Han Solo and the Princess
This scene is one of the first major appearances of a new love theme written by John Williams for the blossoming relationship between Han Solo and Princess Leia. Starting on French Horn, the theme passes to the woodwinds and grows in intensity until they are rudely interrupted by C-3PO.
The Asteroid Field
As Han and Chewie try to escape the Imperial fleet while simultaneously fixing the broken hyperdrive, Williams provides one of the best action cues of his career. An angular, Prokofiev-inspired string melody underscores the comedy, while the soaring brass theme that emerges towards the end is an inspired bit of character building for our favourite scoundrel Han.
Yoda Raises the Ship
Despite his diminutive stature, Yoda is given a reverent, noble theme that speaks to his immense sense of experience and wisdom.

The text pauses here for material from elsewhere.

ordered ZnGe0.5Si0.5P2 [I-4, #82], B atom occupying a P lattice site (B_{P}) | ML-HSE06 hybrid DFT (remark: further charges may be stable) | (0/−1) level relative to the valence band maximum 0.4 eV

The music that accompanies the scene of him raising Luke’s X-Wing out of the swamp (using only the “Force”), is awe-inspiring as it builds to a triumphant brass fanfare that cements his place as the greatest Jedi master of them all.
Han Solo is Frozen
Darth Vader’s Imperial March opens this scene in the carbon freeze chamber, however it is the impassioned performance of Han and Leia’s love theme that steals the show. As the pair kiss and utter those immortal words (“I love you”…”I know”), the music swells to operatic proportions as Han is frozen in carbonite, underscored by pounding timpani and a final statement of Vader’s theme.
Through the Window
After a long, unscored light-saber duel between Luke and Darth Vader, this scene sees Vader finally get the upper hand by using the Force to hurl objects at Luke. An eerie silence is broken by high, tense strings and Vader’s breath as he confronts the young Skywalker. This is followed by a powerful statement of the Imperial March as Vader overpowers Luke, eventually sending him flying out the window and onto the platform below, where he will await his father’s fateful announcement…
Star Wars: The Empire Strikes Back in Concert will be presented by the Adelaide Symphony Orchestra on May 4 (known worldwide as Star Wars Day) at the Adelaide Entertainment Centre Arena. The orchestra will perform John Williams’ score live as the film plays on a large screen behind them.